The answer suggests itself, and, since it is so, one thing of which we must be ever-mindful is the influence of attitudes and actions. We may say the right words; we may write the right lines, but the lives of youth are influenced by the full effect of all they feel and see and sense⎯by the tensions and standards and morals of the home, of family, and friends, of teachers, and of our times. And no matter what we tell them, what they feel from us and see in us may be much more far-reaching than the routine of our teaching.

“…For,” to quote again, “you must take this for a certain truth, let them have what instructions you will, . . . that which will most influence their carriage will be the company they converse with, and the fashion of those about them. Children (nay, and men too) do most by example . . . ”

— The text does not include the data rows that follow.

Task: estimate the PBEsol result for a mercury-for-cadmium substitution in Cd1 Fr2 Se2 in Ibam (1/6 substitution).
Answer: substitutional energy 0.7 eV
WMoRe2 (#225) | r²SCAN | volume: 15.3 Å³/atom
Ca2Pt2Zn (#71) | r²SCAN | volume: 20.9 Å³/atom
ZrTi4N5 (#12) | r²SCAN | volume: 10.0 Å³/atom
YGe3 (Cmcm) | GGA-PBE | volume: 20.9 Å³/atom
BeAlReO6 (#4) | r2SCAN+rVV10 | volume: 12.6 Å³/atom
Na2PtO3 (#12) | r²SCAN | volume: 11.2 Å³/atom [measured: Na2PtO3 (C2/c): volume 11.23 Å³/atom (diffraction)]
CsAuCl2F (#139) | GGA-PBE | volume: 29.0 Å³/atom
La2HfSeS4 (#26) | r2SCAN+rVV10 | volume: 22.9 Å³/atom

DFT results

Calculations on Ag on C's site in 4H-SiC (P63mc) (4H polytype, hexagonal (h) C site, charge +3, no free-carrier scattering, 1e20 defects/cm³) with HSE06 (partly with r2SCAN force constants) + T-matrix and Boltzmann transport (remark: the same calculation in r2SCAN missed its lab check on dopants that give free carriers; the defect's scattering is probably a little low; from a small supercell, whose images affect the defect strongly) yield a lattice thermal conductivity at 300 K (perpendicular to c) of 154 W/(m K) and a lattice thermal conductivity at 300 K (along c) of 144 W/(m K). With r2SCAN + T-matrix and Boltzmann transport, we obtain for Fe on Al's site in α-Al2O3 (R-3c) (neutral, 5 unpaired electrons, 1e20 defects/cm³) (remark: this method missed its lab check; leaves out scattering by the defect's spin or reorientation) a lattice thermal conductivity at 300 K (perpendicular to c) of 34.3 W/(m K) and a lattice thermal conductivity at 300 K (along c) of 35.2 W/(m K). Calculations on Cl on N's site in wurtzite GaN (P63mc) (charge +2, no free-carrier scattering, 1e20 defects/cm³) with HSE06 (partly with r2SCAN force constants) + T-matrix and Boltzmann transport (remark: the same calculation in r2SCAN missed its lab check on dopants that give free carriers; the defect's scattering is probably a little low) yield a lattice thermal conductivity at 300 K (perpendicular to c) of 125 W/(m K) and a lattice thermal conductivity at 300 K (along c) of 119 W/(m K). With PBEsol (partly with r2SCAN force constants) + T-matrix and Boltzmann transport, we obtain for La_B in c-boron nitride (electrically neutral, 1x10^20 defects/cc) (remark: the same calculation in r2SCAN missed its lab check; from a small supercell, whose images affect the defect strongly) a lattice thermal conductivity at 300 K (free paths limited by boundaries to 20 nm) of 53.8 W/(m K), a lattice thermal conductivity at 300 K (free paths limited by boundaries to 100 nm) of 122 W/(m K) and a lattice thermal conductivity at 300 K (free paths limited by boundaries to 1000 nm) of 191 W/(m K). Calculations on Zn_C in cubic diamond (carbon) (net charge -2 per defect, number density 1 x 10^20/cm^3, scattering by free charge carriers excluded) with HSE06 (partly with r2SCAN force constants) + T-matrix and Boltzmann transport (remark: the same calculation in r2SCAN missed its lab check on dopants that give free carriers; from a small supercell, whose images affect the defect strongly) yield a lattice thermal conductivity at 300 K (free paths limited by boundaries to 20 nm) of 63.3 W/(m K), a lattice thermal conductivity at 300 K (free paths limited by boundaries to 100 nm) of 169 W/(m K) and a lattice thermal conductivity at 300 K (free paths limited by boundaries to 1000 nm) of 319 W/(m K). With HSE06 (partly with r2SCAN force constants) + T-matrix and Boltzmann transport, we obtain for Fe_In in ZnInGaO4 (indium gallium zinc oxide) (R3m) (direction-averaged, ordered cell, neutral charge state, unpaired electrons: 5) (remark: the same calculation in r2SCAN missed its lab check; leaves out scattering by the defect's spin or reorientation; the real, disordered material conducts heat much less well) a lattice thermal conductivity at 300 K (1e17 defects/cm³) of 25.4 W/(m K), a lattice thermal conductivity at 300 K (1e18 defects/cm³) of 25.4 W/(m K), a lattice thermal conductivity at 300 K (1e19 defects/cm³) of 25.2 W/(m K), a lattice thermal conductivity at 300 K (1e20 defects/cm³) of 24.1 W/(m K) and a lattice thermal conductivity at 300 K (1e21 defects/cm³) of 18.7 W/(m K). With r2SCAN + T-matrix and Boltzmann transport, we obtain for Cu_i in zinc blende boron phosphide (defect charge +1, carrier-phonon scattering not included) (remark: this method missed its lab check on dopants that give free carriers) a lattice thermal conductivity at 300 K (1e17 defects/cm³) of 468 W/(m K), a lattice thermal conductivity at 300 K (1e18 defects/cm³) of 439 W/(m K), a lattice thermal conductivity at 300 K (1e19 defects/cm³) of 353 W/(m K), a lattice thermal conductivity at 300 K (1e20 defects/cm³) of 188 W/(m K) and a lattice thermal conductivity at 300 K (1e21 defects/cm³) of 58.7 W/(m K). With r2SCAN + T-matrix and Boltzmann transport, we obtain for Sn_Ga in cubic gallium antimonide (net charge +1 per defect, number density 1 x 10^20/cm^3, scattering by free charge carriers excluded) (remark: this method missed its lab check on dopants that give free carriers; the defect's scattering is probably a little low) a lattice thermal conductivity at 300 K (with only the defect's force-constant change) of 33.7 W/(m K). With HSE06 (partly with r2SCAN force constants) + T-matrix and Boltzmann transport, we obtain for Ca on Si's site in beta-Si3N4 (P63/m) (charge -2, no free-carrier scattering, averaged over directions) (remark: the same calculation in r2SCAN missed its lab check on dopants that give free carriers; the defect's scattering is probably a little low; rough, as it's largely extrapolated to long waves; this method makes the pure crystal's conductivity far too high) a lattice thermal conductivity at 300 K (1e21 defects/cm³) of 18.5 W/(m K). Calculations on As_Ga in alpha-gallium(III) oxide (+2 charge state, 1 × 10²⁰ defects per cm³, excluding scattering by free carriers, isotropic average) with r2SCAN + T-matrix and Boltzmann transport (remark: this method missed its lab check on dopants that give free carriers; the defect's scattering is probably a little low) yield a lattice thermal conductivity at 300 K (free paths limited by boundaries to 20 nm) of 5.63 W/(m K), a lattice thermal conductivity at 300 K (free paths limited by boundaries to 100 nm) of 8.68 W/(m K) and a lattice thermal conductivity at 300 K (free paths limited by boundaries to 1000 nm) of 12.9 W/(m K). Calculations on interstitial H in rutile SnO2 (P42/mnm) (charge +1, no free-carrier scattering, averaged over directions) with r2SCAN + T-matrix and Boltzmann transport (remark: this method missed its lab check on dopants that give free carriers; the defect's scattering is probably a little low) yield a lattice thermal conductivity at 300 K (1e17 defects/cm³) of 47.1 W/(m K), a lattice thermal conductivity at 300 K (1e18 defects/cm³) of 47.1 W/(m K), a lattice thermal conductivity at 300 K (1e19 defects/cm³) of 46.5 W/(m K), a lattice thermal conductivity at 300 K (1e20 defects/cm³) of 41.9 W/(m K) and a lattice thermal conductivity at 300 K (1e21 defects/cm³) of 25.8 W/(m K). Calculations on La on In's site in bixbyite In2O3 (Ia-3) (C2-symmetric In site, neutral, 1e20 defects/cm³) with HSE06 (partly with r2SCAN force constants) + T-matrix and Boltzmann transport (remark: the same calculation in r2SCAN missed its lab check) yield a lattice thermal conductivity at 300 K (free paths limited by boundaries to 20 nm) of 3.53 W/(m K), a lattice thermal conductivity at 300 K (free paths limited by boundaries to 100 nm) of 5.61 W/(m K) and a lattice thermal conductivity at 300 K (free paths limited by boundaries to 1000 nm) of 9.21 W/(m K). Calculations on Cd_Zn in wurtzite zinc oxide (direction-averaged, at a neutral defect density of 1e20 cm^-3) with HSE06 (partly with r2SCAN force constants) + T-matrix and Boltzmann transport (remark: the same calculation in r2SCAN missed its lab check) yield a lattice thermal conductivity at 300 K (free paths limited by boundaries to 20 nm) of 9.70 W/(m K), a lattice thermal conductivity at 300 K (free paths limited by boundaries to 100 nm) of 17.6 W/(m K) and a lattice thermal conductivity at 300 K (free paths limited by boundaries to 1000 nm) of 27.6 W/(m K). Calculations on Cu on Al's site in zinc-blende AlAs (F-43m) (charge -2, no free-carrier scattering, 1e20 defects/cm³) with r2SCAN + T-matrix and Boltzmann transport (remark: this method missed its lab check on dopants that give free carriers; the defect's scattering is probably a little low) yield a lattice thermal conductivity at 300 K (free paths limited by boundaries to 20 nm) of 6.87 W/(m K), a lattice thermal conductivity at 300 K (free paths limited by boundaries to 100 nm) of 14.6 W/(m K) and a lattice thermal conductivity at 300 K (free paths limited by boundaries to 1000 nm) of 27.3 W/(m K). Calculations on Y_Ga in zinc blende gallium arsenide (electrically neutral, 1x10^20 defects/cc) with r2SCAN + T-matrix and Boltzmann transport (remark: this method missed its lab check) yield a lattice thermal conductivity at 300 K (free paths limited by boundaries to 20 nm) of 5.55 W/(m K), a lattice thermal conductivity at 300 K (free paths limited by boundaries to 100 nm) of 10.2 W/(m K) and a lattice thermal conductivity at 300 K (free paths limited by boundaries to 1000 nm) of 15.6 W/(m K). Calculations on O_As in cubic boron arsenide (F-43m) (q = +1, O relaxed off-site, no electron–phonon scattering, defect density 1e20 cm⁻³) with r2SCAN + T-matrix and Boltzmann transport (remark: this method missed its lab check on dopants that give free carriers) yield a lattice thermal conductivity at 300 K (free paths limited by boundaries to 20 nm) of 15.5 W/(m K), a lattice thermal conductivity at 300 K (free paths limited by boundaries to 100 nm) of 32.6 W/(m K) and a lattice thermal conductivity at 300 K (free paths limited by boundaries to 1000 nm) of 53.6 W/(m K).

We would add these further lines from John Locke: “Virtue is harder to be got than a knowledge of the world; and if lost in a young man, is seldom recoverd . . . A young man before he leaves the shelter of his father=s house, . . . should be fortify’d with resolution, . . . to secure his virtues, lest he should be led into some ruinous course, or fatal precipice, before he is sufficiently acquainted with the dangers . . . and has steadiness enough not to yield to every temptation . . . He that lays the foundation of his son’s fortune in virtue and good breeding, takes the only sure and warrantable way . . . ”

This, in the language of some three centuries ago, simply says that our children will be in large measure a reflection of the background of family and friends and of the moral environment in which they live their lives. “What gift has Providence bestowed on man that is so dear to him as his children?” This places upon parents the responsibility of setting such patterns as children may in safety pursue.